His daughter served on the Tucson Unified School District board and the Pima County Board of Supervisors. She was serving as chair when she stepped down to run for Congress shortly after her father’s death.

Discharge petitions almost never succeed. Research from the Brookings Institution and records from the Clerk of the House show that only seven petitions have gained a majority of signatures since 2000.
Belt said that rarity is no accident.
“If you’re in the House, you generally don’t want to pick a fight with the speaker,” he said.
Belt noted that the unusual alignment around the Epstein files underscores how politically tricky the issue has become.
Rep. Ro Khanna, D-Calif., is Massie’s co-sponsor on a bill that would require the Justice Department to publish online every record related to its investigations of Epstein and Maxwell.
Trump has blasted the Republicans behind the petition, posting on his Truth Social site that they are “doing the Democrats’ work.” He also distanced himself from Massie and the others, writing: “I don’t want their support anymore!”
Besides Massie, the Republicans who’ve signed are Reps. Nancy Mace, who is running for governor in South Carolina; Marjorie Taylor Greene of Georgia; and Lauren Boebert of Colorado.
Once Grijalva signs, House rules require a waiting period of seven legislative days.
After that, the speaker must allow a vote within two legislative days. If Grijalva signs on Oct. 7, the vote could come as early as Oct. 20.
To derail the effort, GOP leaders would have to persuade at least one lawmaker to withdraw their signature – or to join a procedural move to kill their own effort.
Supporters say the full Epstein files could reveal much more about his network, including the names of people identified by some of his victims.
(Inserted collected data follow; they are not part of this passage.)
Simulation summary

Crystal & Symmetry & Case & experiment & Method & Result \\
\hline
ordered WS$_{1.25}$Se$_{0.75}$ & Pm & Pm chemical order, 46% hetero-pairs & - & PBE+D3(BJ) & V/N 18.3 Å3/atom \\
antiferrodistortive strontium titanium oxide & - & uniaxial strain ε = +3% along [001] & unstrained SrTiO3 (I4/mcm): band gap 3.2 eV (single crystal, 4.2 K, spectroscopic ellipsometry) & r2SCAN & calculated minimum direct energy gap 2.394 eV \\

Simulation summary

| formula | symmetry | system | method | remark | result |
|---|---|---|---|---|---|
| Bi2Sb2P3I3 | Cm, #8 | - | PBE+D3(BJ) | - | formation energy per atom 0.03 eV atom⁻¹ |
| B2 ruthenium monoaluminide | - | ε_[001] = -0.8%, uniaxial | PET-MAD-S 1.6 (machine-learned potential) | - | frequency of the lowest Γ-point optical mode (negative values denote imaginary frequencies) 321.1 cm-1 |
| Li4MoH4 | I4/m, #87 | - | DFT (PBEsol) | - | formation energy per atom -0.14 eV atom⁻¹ |
| NaYbTe2 | R-3m, #166 | - | DFT (PBEsol) | 4f levels left out | hole conductivity effective mass (directional harmonic mean) 0.287 m_e |
| CuGaSi | P4/nmm, #129 | - | PET-MAD-S 1.6 (machine-learned potential) | - | formation energy per atom 0.12 eV atom⁻¹ |
| LuGa2AlO6 | R3 | on the lattice of ScGa2AlO6 | DFT (PBEsol) | - | hole conductivity effective mass (directional harmonic mean) 1.775 m_e |
| BaH2 | Pnma | - | DFT (PBEsol) | - | frequency of the lowest Γ-point optical mode (negative values denote imaginary frequencies) 62.37 cm-1; average ε∞ 4.598; polarization-averaged long-wavelength refractive index 2.144 |
| trinickel aluminide (Ni3Al) | Fm-3m, #225 | with the lattice vectors of Ni3Sn | LAK | doubtful | DOS within ~0.2 eV of EF 1.192 states/eV per atom; spin polarization near the Fermi level -59.17 % |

We ran RPBE on rescaled r²SCAN geometries on (111) cleavage through a layer of substitutional Rh on Cu sites in Cu (#225) (4.52 Rh atoms/nm² (1 per 4 primitive surface cells), charge-neutral supercell, cleaved between atomic layers 2.06 Å apart) (remark: not checked against measurements) and found that its rigid ΔW_sep per Rh atom (doped minus pure crystal) is 0.23 eV, its rigid-block cohesive strength estimated at the separation of maximum traction in r2SCAN is 19.2 GPa and its relative change in cohesive strength vs. the pure crystal (estimated at the r2SCAN peak-stress separation) is 10.7 %.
Calculated properties

formula	symmetry	case	functional	remark	result
SrNiAl2	Cmcm, No. 63	Si incorporated on the Al sublattice, substitution level 1/16	r²SCAN+rVV10	-	substitution energy -0.4 eV
La2Ir4Sn3Ge	P-4m2	neutral Sn vacancy (4-fold site), 30-atom cell, from the pure elements	HSE06 hybrid DFT	doubtful: it includes the strain energy of another functional's geometry	defect formation energy 1.1 eV
KOsOBr4	C2/m, No. 12	two-dimensional crystal, 1-layer	rVV10	-	electron work function 6.5 eV
Pd2Ge	I4/mmm, No. 139	Bi incorporated on the Ge sublattice, substitution level 1/8	GGA-PBEsol	-	density of electronic states g(E) within roughly 0.4 eV on either side of the Fermi level 0.358 states/eV per atom
1T-platinum(IV) selenide	P-3m1, No. 164	-	vdW-DF-cx	-	density of electronic states g(E) within roughly 0.4 eV on either side of the Fermi level 0.278 states/eV per atom
TaSnSSe3	Pm, No. 6	-	rVV10	-	density of electronic states g(E) within roughly 0.2 eV on either side of the Fermi level 0.386 states/eV per atom
SrPt2CuSi2	P-3m1	(10-10) surface, 14.4 Å film	HSE06 hybrid DFT	-	density of electronic states g(E) within roughly 0.2 eV on either side of the Fermi level 0.333 states/eV per atom
FeCo2NiSe6	R3, No. 146	Mn incorporated on the Co sublattice (site 2 of 2), substitution level 1/6	r2SCAN meta-GGA	-	substitution energy -1.7 eV
Lu3ScC3	Cc, No. 9	-	HSE06 hybrid DFT	-	bulk modulus 102 GPa
ordered AgInS0.5Te1.5	C2, No. 5	Bi incorporated on the S sublattice, substitution level 1/4	r2SCAN meta-GGA	-	a-axis lattice constant 14.13 Å; lattice constant b 6.406 Å; cell parameter along the c axis 6.340 Å; average distance from the dopant site to its 4 nearest neighbors 2.847 Å; relative change in volume per atom 2.147 %
TaRuAu	I4mm	(110) surface, 11.7 Å film	LAK	-	electron work function 4.7 eV
TiSn3S6Se2	C2	I substituting for Se, 1 in 4	AM05	doubtful: it includes the strain energy of another functional's geometry	substitution energy -0.4 eV
Fe2NiAs	I4/mmm	(100) surface, 5.2 Å film	r2SCAN meta-GGA	-	magnetization M 1.6 μB per atom
CaMg5Cu2	Immm	(010) surface, 12.3 Å film	GGA-PBEsol	doubtful	density of electronic states g(E) within roughly 0.2 eV on either side of the Fermi level 0.596 states/eV per atom
ordered LaAu2Ga1.5Al0.5	C222, No. 21	Pd incorporated on the Au sublattice (site 2 of 3), substitution level 1/12	HSE06 hybrid DFT	-	substitution energy -0.5 eV
IrCo2	C2/m, No. 12	-	GGA-PBEsol	-	magnetization M 1.0 μB per atom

At a recent hearing, Massie pressed FBI Director Kash Patel about reports of at least 20 such names.
Johnson, R-La., says the petition is the wrong path because even if the House votes to release the files, the GOP Senate would have to go along, and Trump holds veto power.
Instead, Johnson prefers an ongoing investigation led by House Oversight Chair James Comer, R-Ky.
That committee has already released thousands of pages of Epstein-related files, including a “birthday book” that made headlines for a lewd greeting apparently signed by Trump. Trump denies the signature is his and sued The Wall Street Journal for $10 billion for reporting on it.
The Journal called the lawsuit “an affront to the First Amendment” and on Monday asked a federal judge in Florida to dismiss it. That request is pending.
The debate over the Epstein files is unfolding against the backdrop of a looming government shutdown. Lawmakers are under pressure to strike a deal by midnight Tuesday, when fiscal year 2024 spending authority expires.
Even if the petition succeeds, Belt predicted, the outcome will not satisfy everyone.
“I don’t think that this will ever be settled. I think that for a lot of people, no matter what is in the files, they will suspect that there’s something bigger being held back,” he said. “I think that’s true on both sides.”